The good, the bad, and the elect

I’m all for New Calvinism. I think it’s healthy to have a new generation of Christians passionate about God’s glory, committed to his meticulous sovereignty, and quite willing to allow for diversity in minor doctrines (like worship style and sign gifts) as long as they are complimentarian and five-point, Piperian Calvinists. I’m certainly a member of their group — I’d die for penal substitution and I can defend particular redemption with the best of them (you think¬†we’re limiting the atonement?! I know you are, but what am I?).

But for all the good in the Together for the Gospel, Young Reformed movement, elitism and a “Cool Calvinist” attitude can creep in pretty easily. Elitism isn’t new to people with Reformed soteriological¬†tenancies; there is some intellectual nuance to the doctrines of grace, and it tickles the ego-bone to explain them in conversation. And the coolness factor is easily explainable too — the new-found diversity in the Reformed camp has created a weird marriage of the intellectual seminarian and Christian hipster. Mark Driscoll is undeniably cool, and he makes preaching about election look awesome. Matt Chandler even turns his defense of Calvinism into a clever one-liner: “I looked up ‘predestined’ in the Greek and guess what it meant? Predestined.”

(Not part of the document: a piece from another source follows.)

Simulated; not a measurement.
{"formula": "HgCd3S4", "space_group": "P-43m", "property": "point defect", "of": {"defect": "S on Hg's site"}, "method": {"name": "DD-RSH-CAM supercell at one k-point, with the atoms held where r²SCAN+rVV10 left them after a search in PBEsol, and corrected for its size", "program": "VASP 6.6.1, with our DFT code for the band gap and the permittivities, and pydefect 0.10.1 for the correction", "known_error": "This sort of defect wasn't checked systematically, but donors' levels deeper than 0.1 eV were 0.4 eV from measured ones on average, and anion vacancies' 0.2 eV."}, "notes": ["Charges from +4 to −2 were calculated, in a supercell of 48 atoms whose images lie 10.2 Å apart. There, at one mean-value k-point, away from Γ, VASP relaxed 25 defect structures with PBEsol, and then, with r²SCAN+rVV10, the best at each charge that the defect held. A relaxation stops, often at its first step in the second functional, once it is predicted to gain under 4 meV more in the first or 8 meV in the second, and that gain is counted. One that runs out of steps may have up to 50 meV left. The size correction (after Kumagai and Oba) uses a static permittivity of 11.4.", "Only the nearest neighbours are listed, so longer bonds may be left out.", "The remaining notes are on the crystal's structure and ground state.", "Without spin–orbit coupling, a narrow gap in r²SCAN+rVV10 of a compound of Sb, Te, Hg or Tl can be too wide as well as too narrow."], "caution": "Some of these results are doubtful; see the notes after them.", "values": {"host_band_gap_eV": 2.11, "stable_charges": null, "transition_levels": [{"charges": "+3/+1", "above_valence_band_eV": null, "below_conduction_band_eV": null}, {"charges": "+1/0", "above_valence_band_eV": 0.96, "below_conduction_band_eV": 1.15}, {"charges": "0/-1", "above_valence_band_eV": 2.0, "below_conduction_band_eV": 0.11}, {"charges": "-1/-2", "above_valence_band_eV": 2.08, "below_conduction_band_eV": 0.03}]}, "structure": {"cell": {"a": 5.861}, "sites": [["Hg", "1a", 0, 0, 0], ["Cd", "3c", 0, 0.5, 0.5], ["S", "4e", 0.2518, 0.2518, 0.2518]], "relaxed_in": "r²SCAN+rVV10", "starting_structure": "a calculated one from the Alexandria database"}, "ground_state": {"method": "r²SCAN+rVV10", "program": "our DFT code", "energy_above_hull_meV_per_atom": 15, "magnetic_order": "none"}, "notes_on_the_results": {"notes": ["VASP then ran DD-RSH-CAM on six of the defect's structures and on the perfect cell, with the atoms held. Those are the states that were stable in r²SCAN or might become so, and the hybrid hasn't tested any other charge. The valence-band top is the perfect cell's highest level, moved by r²SCAN's step from its k-point to the true top, and the gap of 2.1 eV is DD-RSH-CAM's by our DFT code. These values leave out spin–orbit coupling, which hardly changes the ground state's gap. DD-RSH-CAM's share of exact exchange falls from 100% at short range to 16% at long range, which is the inverse of the crystal's electronic permittivity, and is half way between at 0.4 Å.", "At a charge of +2 it was run only without spin, between two states that have spin. So a lower state there may have been missed, and the level that skips it isn't settled.", "As the Fermi level rises through the gap, the defect's charge seems to go from +3 to +1, then 0, then −1, then −2. (+3/+1) isn't settled, and came out 0.37 eV above the valence-band top and 1.74 eV below the conduction-band bottom. It takes more than one electron at once, but there the charge +2 lies 0.03 eV higher, so near that a negative U isn't shown. (+1/0) lies 0.96 eV above the valence-band top and 1.15 eV below the conduction-band bottom. (0/−1) lies 2.00 eV above the valence-band top and 0.11 eV below the conduction-band bottom. (−1/−2) lies 2.08 eV above the valence-band top and 0.03 eV below the conduction-band bottom.", "Counting from the valence-band top, the study from r²SCAN+rVV10's energies, in HSE06's gap of 1.7 eV, has (+2/+1) at 0.15 eV; (+1/0) at 0.62 eV; (0/−1) at 1.53 eV; (−1/−2) at 1.57 eV. That puts (+2/+1) 1.51 eV, (+1/0) 1.05 eV, (0/−1) 0.13 eV and (−1/−2) 0.09 eV below HSE06's conduction-band bottom.", "At a charge of +3, with one unpaired electron and 67% of the atoms' spin on one S, it has 3 S at 2.07 to 2.12 Å, where Hg had 4 S at 2.56 Å (of which 1 S is now 2.90 Å away). At a charge of +1, with one unpaired electron and 81% of the atoms' spin on three S, it has 2 S at 2.11 Å, where Hg had 4 S at 2.56 Å (of which 2 S are now 2.93 Å away), and lies 0.5 Å off the site. At a charge of 0, it has 3 S at 2.18 to 2.75 Å, where Hg had 4 S at 2.56 Å (of which 1 S is now 3.30 Å away), and lies 0.9 Å off the site. At a charge of −1, with one unpaired electron and 64% of the atoms' spin on one S, it has 1 S at 2.10 Å, where Hg had 4 S at 2.56 Å (of which 3 S are now 2.83 to 3.39 Å away), and lies 1.2 Å off the site. At a charge of −2, it has 1 S at 2.16 Å and 2 Cd at 2.61 Å, where Hg had 4 S at 2.56 Å (of which 3 S are now 3.09 to 3.65 Å away), and lies 1.9 Å off the site, and one S atom has moved 1.2 Å away from the defect's site.", "At a charge of +2, DD-RSH-CAM leaves a force of 0.8 eV/Å, net of any in the perfect cell, on an atom of a localised state that misses being stable by 0.03 eV, so that state might gain up to some tenths of an eV by relaxing.", "That near the conduction-band bottom, and at so high a charge, (−1/−2) may not lie in the gap at all, given the error of the correction for the cell's size.", "The charge −1 is stable by only 0.04 eV, which is within this method's error, so it may not be stable at all."]}, "run_times": {"this_property": ["Our DFT code, r²SCAN DFPT permittivity and Born charges with their ground state (8 atoms, 108 k-points, 500-point k-mesh for the density and further k-points of its own for the field's response): 65 s on 4 vCPUs (AMD EPYC).", "Our DFT code, RPA@r²SCAN dielectric matrix at one q-point with its ground state (8 atoms, 4 k-points, 840 empty bands, 150 eV screening cutoff): 14 s on 16 vCPUs (AMD EPYC).", "Our DFT code, DD-RSH-CAM single point (8 atoms, 5×5×5 k-mesh): 38 s on 16 vCPUs (AMD EPYC).", "Our DFT code, r²SCAN single point, 2 runs (8 atoms): 5 s (54 k-points) and 10 s (256 k-points) on 4 vCPUs (AMD EPYC).", "Our DFT code, r²SCAN single point with band energies, 3 runs (8 atoms): from 6 s (5×5×5 k-mesh, bands at 4 k-points) to 8 s (54 k-points, bands at 19 k-points) on 4 vCPUs (AMD EPYC), summing to 21 s.", "Our DFT code, HSE06 single point (8 atoms, 5×5×5 k-mesh): 24 s on 16 vCPUs (AMD EPYC).", "Our DFT code, r²SCAN DFPT Γ-point phonons, permittivity and Born charges with their ground state (8 atoms, 108 k-points, 500-point k-mesh for the density and further k-points of its own for the field's response): 48 s on 16 vCPUs (AMD EPYC).", "pydefect, finite-size charge corrections, 31 runs: 2 to 3 s each on 4 vCPUs, summing to 65 s.", "Its runs, timed or not, include those on the perfect crystal, and the semilocal search for the defect's structures."]}}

But bedfellows with this otherwise wonderful “Young, Restless and Reformed” movement is the ugly pride of an I’m-better-than-you-are Christianity. Again, this is not new to Christian intellectualism, and I want to be sure to emphasize that. But we Reformed folk need a reminder of the danger of what we believe (as biblically correct as we believe it to be). Our conviction about the “elect” can be extremely easily misunderstood as “the Christian Caste system ” simply because it’s easy for those who are “chosen” to feel superior to those who are not.

I met this girl in college during one of my writing classes. We kind of became friends, and on occasion we would talk about books and writing life and mutual love of T.S. Eliot. One time she said, “You’re a Calvinist, aren’t you?” It’s not the first time that’s happened to me; people talk I suppose. Her dad was a Free Will Baptist pastor, which if you’re denomination thinks so highly of a doctrine that they decide to put it in their title, it’s probably a pretty big deal to them.

So we argued. We went through most of the typical questions (“What about John 3:16?”; “Didn’t Jesus die for everyone?”; “You probably don’t believe in sending missionaries, do you?”) before we both had to go to class. Later she told me I was the nicest Calvinist she had ever met, and by that she meant: the only nice Calvinist that she had ever met.

We need a fresh reminder of our own doctrine — before we smash semi-Pelagianism with a five-point counterpoint in our freshman-level Bible classes, and certainly before start wearing “Jonathan Edwards is my homeboy” t-shirts (yes, they’re for real). We need to be reminded that “by grace you have been saved through faith, and this is not your won doing; it is the gift of God, not a result of works, so that no one may boast” (Eph. 2:8-9). We need to enter these discussions knowing that our Christian opponents are elect even if they don’t think they are (which, ha…but seriously). And we need to realize that God is not honored when we debate people so we might look really smart.